Our training data consists of our human-annotated data (human-anno.zip
).
We have already uploaded the test data in Google Drive, so they are readily available for use.
The static information remains consistent with the information provided in the paper:
Dataset | #Type | #Item/Type (Train/Test) | #Anno (Train/Test) |
---|---|---|---|
WebQSP | 2 | 50 / 150 | 100 / 300 |
CWQ | 4 | 50 / 150 | 200 / 600 |
KQA Pro | 9 | 50 / 100 | 450 / 900 |
MetaQA | 3 | 50 / 300 | 150 / 900 |
If you wish to re-run the process, please ensure that all the tools are started.

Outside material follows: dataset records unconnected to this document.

r2SCAN+U shifted to the HSE06 gap run on RbAg2FeV2O8 (P-3) finished: ordinary-ray index of refraction at a wavelength of 589 nm = 2.24, refractive index n in the crystallographic c direction at λ = 589 nm = 2.29
r²SCAN run on orthorhombic ZnMnSnSe4 (Imma) finished: Mn quadrupolar coupling constant CQ (absolute value) = 9.34 MHz, frequency of the uppermost Mn NQR line = 2.71 MHz, main component Vzz of the EFG tensor at Sn = -2.71 ×10²¹ V/m², (Vxx − Vyy)/Vzz at the Sn site = 0.42
r2SCAN+U run on triclinic U2Np3O10 (P-1) finished: mean Bader atomic volume of uranium = 16.0 Å^3, mean Bader atomic volume of neptunium = 15.7 Å^3, mean Bader atomic volume of oxygen = 12.4 Å^3
r²SCAN run on rhombohedral NiPt2Al4 (R-3m) finished: formation energy from the elements = -0.95 eV atom⁻¹
HSE06 run on orthorhombic LiAgPuO4 (Imma) finished: calculated minimum direct band gap = 1.80 eV
r²SCAN run on monoclinic La4Ir2Cu (C2/m) finished: atomic volume = 29.0 Å³ per atom
r²SCAN run on monoclinic KHgBe2F8 (C2/m) finished: spacing between the uppermost valence band and the next one of like spin = 0.13 eV
r2SCAN+U shifted to the HSE06 gap run on monoclinic KMnF4 (P21/c) finished: direct absorption onset at α = 1 μm⁻¹ = 3.73 eV, calculated absorption threshold measured from the band-gap energy = 0.01 eV, direct absorption onset at α = 10 μm⁻¹ = 4.17 eV, direct optical absorption coefficient α at λ = 589 nm = 0.00 per μm, ideal solar cell efficiency for a 0.5 μm thick absorber with direct absorption only = 0.5 %
r²SCAN run on BaCuInSn2 (Imm2) finished: atomic volume = 26.7 Å³ per atom
r²SCAN run on orthorhombic Sc2TaCo2 (Immm) finished: mean Bader charge on scandium atoms = 1.51 e, mean Bader charge on tantalum atoms = -0.04 e, mean Bader charge on cobalt atoms = -1.48 e
r²SCAN run on ErSi2 (I41/amd) finished: CIELAB lightness L* = 83, a* value = -1, color parameter b* = 4, metric chroma C*ab = 4
r2SCAN + SOC run on monoclinic RaPoO3 (P21/m) finished: r2SCAN+SOC band gap = 2.18 eV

Run python data_preprocess/webqsp.py
, you should see the following output files:
dataset_processed/webqsp/test/chain_len_1.json
dataset_processed/webqsp/test/chain_len_2.json
Run python data_preprocess/cwq.py
, you should see the following output files:
dataset_processed/cwq/test/comparative.json
dataset_processed/cwq/test/composition.json
dataset_processed/cwq/test/conjunction.json
dataset_processed/cwq/test/superlative.json
Run python data_preprocess/kqapro.py
, you should see the following output files:
dataset_processed/kqapro/test/Count.json
dataset_processed/kqapro/test/QueryAttr.json
dataset_processed/kqapro/test/QueryAttrQualifier.json
dataset_processed/kqapro/test/QueryName.json
dataset_processed/kqapro/test/QueryRelation.json
dataset_processed/kqapro/test/QueryRelationQualifier.json
dataset_processed/kqapro/test/SelectAmong.json
dataset_processed/kqapro/test/SelectBetween.json
dataset_processed/kqapro/test/Verify.json
Run python data_preprocess/metaqa.py
, you should see the following output files:
dataset_processed/metaqa/test/1-hop.json
dataset_processed/metaqa/test/2-hop.json
dataset_processed/metaqa/test/3-hop.json